Radio news bulletins and current affairs interviews are more likely
to be used in advanced classes, since it is a harder task (no picture
clues). However, a bridge to this kind of activity might be to ask listeners
to tick from a checklist what items they heard, while listening to the
headlines. They can then justify their choices in discussion ( 'I heard
the words … so that must relate to this story', etc). Advanced groups
can be asked to summarize the main points of a news item or interview.
For a first listening, just use the introduction and ask students to
speculate on what issues might be raised, perhaps brainstorming necessary
vocabulary. Encourage students to take a critical perspective on an
interview:
- Was there a certain
bias?
- Did the interviewee avoid
answering certain questions, and if so why?
- Why were some of the issues
raised by the class in the pre-listening activity not in fact raised
by the interviewer?
Of course, most groups are
going to need help with the linguistic tools to do this and some initial
modelling by the teacher is likely to be necessary.
- Other possibilities.
Some of the activities suggested in 6.3.2
can be adapted for audio stimuli (see particularly 'communication strategies').

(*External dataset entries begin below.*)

Properties predicted by machine learning for real and hypothetical materials (not simulated directly).

crystal  symmetry  system  method  remark  result
HgB4N4  P-6m2  -  ML-DFT (r2SCAN)  -  bulk modulus B0 101 GPa
YGe3Au2  I-43d  -  ML-DFT (r2SCAN)  -  enthalpy of formation -0.31 eV atom⁻¹
ScCo8  I4/mmm  -  ML-DFT (r2SCAN)  -  enthalpy of formation -0.03 eV atom⁻¹
magnesium indium telluride (MgIn2Te4)  I-4  evaluated at temperature T = 300 K  ML-r2SCAN+rVV10  -  monoisotopic lattice thermal conductivity 3.09 W/m·K
amorphous Al63Si31Ca6 oxynitride with 17% N  -  -  ML-r2SCAN+rVV10  a learned potential made the glass  ΔE_form -2.79 eV atom⁻¹
melt-quenched amorphous Si24.6Al10.5O64.9  -  -  an ML model of a learned potential  -  density (d) 2.31 g cm⁻³
Al2Zn3GeBi2Se10  R-3m  Ge vacancy, in the growth limit that most favours this defect  ML-r2SCAN with HSE06 band edges  further charges may be stable  ΔHf (EF = E_VBM + Eg/2) -0.14 eV
Sc3Ir8Rh  R3m  V_{Ir} migration, path: the easiest  ML-r2SCAN on a learned potential's paths  -  diffusion barrier 1.93 eV
SrF2(110)/Ho2O2Se(0001) interface, fit 2  -  -  ML-r2SCAN+rVV10  this method failed a lab check  ideal work of separation (W_sep) 0.80 J/m2
Mo2AuGa8  P4/mmm  -  ML-DFT (r2SCAN)  -  enthalpy of formation -0.13 eV atom⁻¹
Zn2TeSe  Cm  Sb incorporated on the Te sublattice, in the growth limit that most favours this defect  ML-r2SCAN+rVV10 with HSE06 band edges  further charges may be stable  ΔHf (EF = E_VBM + Eg/2) 0.46 eV
interface of Ga0.75In0.25As with Al0.125In0.875As, pseudomorphic on InP(001)  -  -  ML-HSE06 with spin–orbit coupling  this method failed a lab check  conduction band discontinuity ΔEc (positive if higher in In0.875Al0.125As) -0.05 eV
Y3Sc2Sn3  P4/m  (100) surface plane  ML-DFT-PBEsol  -  surface energy per unit area 1.23 J/m2
zinc metatitanate (ZnTiO3)  R-3  neutral O vacancy, O-rich regime  ML-hybrid DFT (HSE06)  -  defect formation energy 5.27 eV
melt-quenched amorphous Zr29.1Sr6.4O64.5  -  -  ML-r2SCAN+rVV10  a learned potential made the glass  mass per unit volume 5.24 g cm⁻³
RbTl3Cr2As2F12  P-4m2  -  ML-DFT (r2SCAN)  -  modulus of rigidity (G) 13.9 GPa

For further reading, see chapter 3 on 'Using audio to develop speaking
skills' in Barley (1990: 21-27).
- Communication strategies.
Students can often pick up on each others' mistakes more easily than
they can their own, so they could work from audio tapes on both each
others' and their own errors. Of course, they may not be keen to do
this with recordings of their own voices, so another option would be
to use recordings from previous years. Teach students how to assess
their own speaking skills and monitor their progress, by showing them
how the criteria for assessment are applied, how a performance is judged,
and then ask them to assess their own performance, on a regular basis.